> Instructions for the task: Read the records below and report each line in which "surfaces" occurs.

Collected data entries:
First-principles data

PBEsol run on Sr3Ca4, (101) film, about 9 Å thick ({710} on the underlying cubic axes), with La for the outermost Ca finished: calculated band gap = 0.00 eV
r2SCAN run on alpha-cristobalite GeO2 (P41212), (100) surface, 10.0 Å film finished: calculated band gap = 4.05 eV [lab value: bulk GeO2 (rutile, P42/mnm): band gap 4.6 eV (single crystal, spectroscopic ellipsometry)]
r2SCAN+rVV10 run on Na₂KP (No. 59), (100) facet, 9.8-Å-thick slab finished: calculated band gap = 0.51 eV
HSE06 run on Ir₈W (No. 139) finished: calculated band gap = 0.00 eV
BEEF-vdW run on AgCuSn (I4/mmm), (100) surface, 4.1 Å film finished: calculated band gap = 0.00 eV
LDA run on Ga₂Mn₂Si, film with its surfaces parallel to the (0001) planes, thickness t ≈ 10 Å (ordered-cell indices), Al substitution at the outermost Ga sites finished: calculated band gap = 0.00 eV
GW (G₀W₀@PBEsol) run on AgCs₃O (No. 194) finished: calculated band gap = 2.20 eV
PBEsol run on AlCo₃ (No. 187), (11-20) facet, 5.1-Å-thick slab finished: calculated band gap = 0.00 eV
PBEsol run on La₂AsSb, film with its surfaces parallel to the (110) planes, thickness ≈ 9 Å, indexed as {100} in the underlying cubic cell, Lu substituted for the outermost La finished: calculated band gap = 0.00 eV
HSE06 run on AlNb₄C₂As (No. 187), (11-20) facet, 8.0-Å-thick slab finished: calculated band gap = 0.00 eV
HSE06 run on NbTaTi₂N₄ (No. 139), (100) facet, 8.6-Å-thick slab finished: calculated band gap = 0.00 eV
HSEsol+SOC run on GaRuMg (No. 107), (110) facet, 9.0-Å-thick slab finished: calculated band gap = 0.00 eV
HSE06 run on AlInBP₃ (No. 156), (11-20) facet, 9.3-Å-thick slab finished: calculated band gap = 1.21 eV
r2SCAN run on FeHfGe (No. 139), (100) facet, 5.6-Å-thick slab finished: calculated band gap = 0.00 eV
r2SCAN run on Sr4TaNb3O14 (Amm2) finished: calculated band gap = 2.95 eV
r2SCANh run on In₄Au₃AgO₈ (No. 166) finished: calculated band gap = 1.21 eV
HSE06 run on Ga₅Ni₄Ru (No. 123), (110) facet, 8.3-Å-thick slab finished: calculated band gap = 0.00 eV
r2SCAN run on Mo₅Nb (No. 12) finished: calculated band gap = 0.00 eV
r2SCAN run on Al₄Ni₂CoIr (No. 107) finished: calculated band gap = 0.00 eV
LDA run on Zn₆Au₃PdNi₂ (No. 107) finished: calculated band gap = 0.00 eV
HSE06 run on Cr₄N (No. 43), (010) facet, 9.2-Å-thick slab finished: calculated band gap = 0.00 eV
HSE06 run on AlNiPtCo (No. 160), (11-20) facet, 6.7-Å-thick slab finished: calculated band gap = 0.00 eV
HSE06 run on Nb2Mn3Al (P63/mmc), (10-10) surface, 12.5 Å film finished: calculated band gap = 0.00 eV
HSE06 run on NiPt₈ (No. 139), (100) facet, 8.2-Å-thick slab finished: calculated band gap = 0.00 eV
MS-PBEl run on Sn₂Pt (No. 14) finished: calculated band gap = 0.00 eV
HSE06 run on Ni₂ScSb (No. 194), (10-10) facet, 10.9-Å-thick slab finished: calculated band gap = 0.00 eV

> Finished task:
LDA run on Ga₂Mn₂Si, film with its surfaces parallel to the (0001) planes, thickness t ≈ 10 Å (ordered-cell indices), Al substitution at the outermost Ga sites finished: calculated band gap = 0.00 eV
PBEsol run on La₂AsSb, film with its surfaces parallel to the (110) planes, thickness ≈ 9 Å, indexed as {100} in the underlying cubic cell, Lu substituted for the outermost La finished: calculated band gap = 0.00 eV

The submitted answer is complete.